Pinochet and Ocalan, Redux
Two upwardly mobile nations, Chile and Turkey, have suddenly lost their zeal to severely punish two warriors who terrorized people in their land.
No longer does Chile seek harsh judgment for former dictator Augusto Pinochet. And no longer does Turkey seek to execute the leader of the Kurdish rebellion, Abdullah Ocalan.
These two men, nabbed outside their native land by the long arm of the law, are responsible for thousands of deaths. It's difficult for many to see why mercy should replace vengeance for their atrocities, committed in the name of anticommunism (Pinochet) and ethnic nationalism (Ocalan).
And yet the standard of justice has shifted in Chile and Turkey. Both are maturing into fuller democracies - examples of a global trend in the post-cold-war era. And as in any democracy, justice is more than "an eye for an eye." Punishment is weighed against a desire to create a society built on higher principles.
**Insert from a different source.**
Task: estimate the ML-HSE06 with spin–orbit coupling result for Al0.0625Ga0.9375As0.9375Sb0.0625/In0.75Al0.25P on GaAs(001) (remark: this method failed a lab check).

"I will not forget the past, but my eyes are on the future," said Chile's new president, Ricardo Lagos, after being elected on Sunday. The Socialist and former anti-Pinochet dissident spoke to a crowd near the presidential palace where the late Salvador Allende was overthrown in a 1973 coup led by Mr. Pinochet.
The arrest of Pinochet in Britain for possible trial in Spain for torture has forced Chileans to finally confront the history of their past oppressor. And his 15-month disappearance helped in the democratic transition. A return to Chile by Pinochet, after being condemned by humanity in a foreign land, would likely be met with a spirit of reconciliation expressed by the new leader. He may yet face trial, but perhaps only to finish the national healing that's well under way.
In Turkey, the execution of Ocalan has been put on hold and likely won't take place. His case has been handed over to the European Court of Human Rights, the latest step in Turkey's quest to join the European Union - and adopt its set of values, such as a ban on capital punishment.
In fact, Turkey is reaching out to its large Kurdish minority after 15 years of fighting. A hearts-and-mind campaign to win them over comes as the EU begins talks to let Turkey into its Western "club." "Turks and Kurds ... we deserve more freedom," said former Turkish premier Mesut Yilmaz.
A mood of hope has dampened a drive for retribution in both Turkey and Chile. Justice can come in unexpected ways as each nation reaches for the progress it seeks and deserves.